Remarkably, James Madison records that there was no debate on Martin’s motion (although it was seconded by James McHenry of Maryland) and that it was rejected by the convention by a vote of 1 to 8 (with Maryland divided).
Rufus King wasn’t content just to let such a weighty matter be treated so lightly.
“What is the precise meaning of ‘direct taxation’?” King asked the assembled delegates.
Laconically, James Madison records that “no one answered.”
Readers, this brief entry into the record of the debates may seem completely unremarkable, but it would prove to be an ominous omission.
Had there been any answer by the men gathered there at that convention, and had there been any reliable expression or explanation of their understanding of what constituted a “direct tax,” it is more than likely that the noted Income Tax Cases that so excited the country in 1895, and in which the U.S. Supreme Court held that an income tax was a direct tax, would never have occurred! Furthermore, the 16th Amendment might have been known to have been so completely contrary to the intent of the Founders that it would never had been proposed, much less ratified as an amendment to the Constitution!
As it was, in 1913 — and under very suspicious circumstances — the 16th Amendment was ratified and the income of Americans became subject to direct taxation.
Who would ever imagine that three words — “no one answered” — recorded by James Madison would be the breach through which so much oppression would attack the people of the United States.

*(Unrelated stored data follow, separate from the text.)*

# Values estimated by a neural network for real and hypothetical materials

tetragonal TcAl in #123 by ML-r²SCAN => optical dielectric constant (imaginary part, 633 nm) 8
orthorhombic Ni2TiTe6 in #65 by ML-r2SCAN+rVV10 => optical dielectric constant (imaginary part, 633 nm) 17
tetragonal CdGePo2 in #122 by ML-r2SCAN+rVV10 => optical dielectric constant (imaginary part, 633 nm) 12
hexagonal Hf9Al3B3SbN17 in #194 by ML-r²SCAN => optical dielectric constant (imaginary part, 633 nm) 4
tetragonal FeNi2Pt2 in #139 by ML-r²SCAN => optical dielectric constant (imaginary part, 633 nm) 26
hexagonal Pd2InV3Sb3 in #189 by ML-r²SCAN => optical dielectric constant (imaginary part, 633 nm) 20
monoclinic MgCo4Ga11 in #10 by ML-r²SCAN => optical dielectric constant (imaginary part, 633 nm) 18
BaScZn2Si2 in P-3m1 by ML-r²SCAN => optical dielectric constant (imaginary part, 633 nm) 18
A fitted model's guesses for materials that may not exist.

ML-r²SCAN+rVV10 predicts that RbTbSe₂ [R-3m] (remark: without LO-TO splitting) has a top zone-centre optical mode of 181 cm^-1.
ML-r2SCAN meta-GGA gives Sr dissolved in Co at 600 K a grain boundary segregation free energy of -2.00 eV.
ML-r2SCAN meta-GGA predicts that the (10-12) surface of V4GaAlO2 [P-6m2] has a surface energy per unit area of 1.62 J/m2.
ML-r2SCAN meta-GGA predicts that Na11Li3C3Br3Cl8 [P4/nmm] has a B0 of 26.1 GPa.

Properties predicted by machine learning for real and hypothetical materials (not calculations):

Task: estimate the ML-r2SCAN result for CuEr3SiS7 (P6_3).
Answer: formation energy -1.8 eV/atom

Task: estimate the ML-r2SCAN+rVV10 result for Ge40Te40S20 glass (remark: a learned potential made the glass).
Answer: Young's modulus 24 GPa

Q: What does ML-r2SCAN+rVV10 give for B2AlP3 (Cc)?
A: The predicted band gap is 1.2 eV.

Task: estimate the ML-r2SCAN+rVV10 result for Zn3Sr3Te2O12 (Ia-3d).
Answer: predicted band gap 2.8 eV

# ML estimates for possibly hypothetical materials (not simulated directly)

[ML-DFT (r2SCAN)] monoclinic NaGdCoWO₆(101) in P2₁: ionization potential (IP) = 4.38 eV
[ML-r2SCAN+rVV10 with HSE06 band edges] cubic HfB₁₂ (110) on a tetragonal BiOF (001) substrate (remark: this method failed a lab check): electron Schottky barrier = 0.38 eV
[ML-DFT (r2SCAN)] orthorhombic SrMgZn₂In(110) in Imm2: surface energy = 0.81 J/m²
[ML-r2SCAN+U] K2MnVBr6 in Fm-3m: electron band mass = 1.42 m₀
LaYNi₂Ge₄ (space group Amm2), (113) facet by ML-DFT-r2SCAN → work function 3.94 eV
Rb₂MgNi₄TeO₉ (space group C2/m), (001) facet by ML-r2SCAN+U+rVV10 → surface energy 0.61 J/m2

Regardless of whether an income tax was direct taxation as conceived by the framers of the Constitution, the 16th Amendment repealed that part of the Constitution as ratified requiring an apportionment in case of a direct tax. There is no explanation of why and there was no reliable record of how the framers of the Constitution anticipated that the power to directly tax the people would be exercised by Congress.
That is to say, no reliable record of what was said at the Convention of 1787. The debates during the ratification conventions featured fervent speeches staking out the rhetorical and political limits of taxation observed by the men who had fought the War for Independence.
I’ll close with one sample statement made by Edmund Randolph at the Virginia Ratifying Convention regarding criticism leveled by Patrick Henry and others at the grant of power to Congress to impose direct taxation. Randolph’s reasoning will at once illuminate the tyranny of the 16th Amendment’s repeal of representation as a reliable regulator of direct taxation, as well as the rock-ribbed belief by most of the Founding Fathers that direct taxation detached from population was unjust, unfair, and undeniably despotic. Randolph defended direct taxation, explaining:
Congress is only to say on what subject the tax is to be laid. It is a matter of very little consequence how it will be imposed, since it must be clearly laid on the most productive article in each particular state…. Representatives and taxes go hand in hand. According to the one, will the other be regulated. The number of representatives is determined by the number of inhabitants; they have nothing to do but lay the taxes accordingly…. When any sum is necessary for the general government, every state will immediately know its exact proportion of it from the number of their people and representatives; nor can it be doubted that the tax will be laid on each state, in the manner that will best accommodate the people of such state, as thereby it will be raised with more facility; for an oppressive mode can never be so productive as the most easy for the people.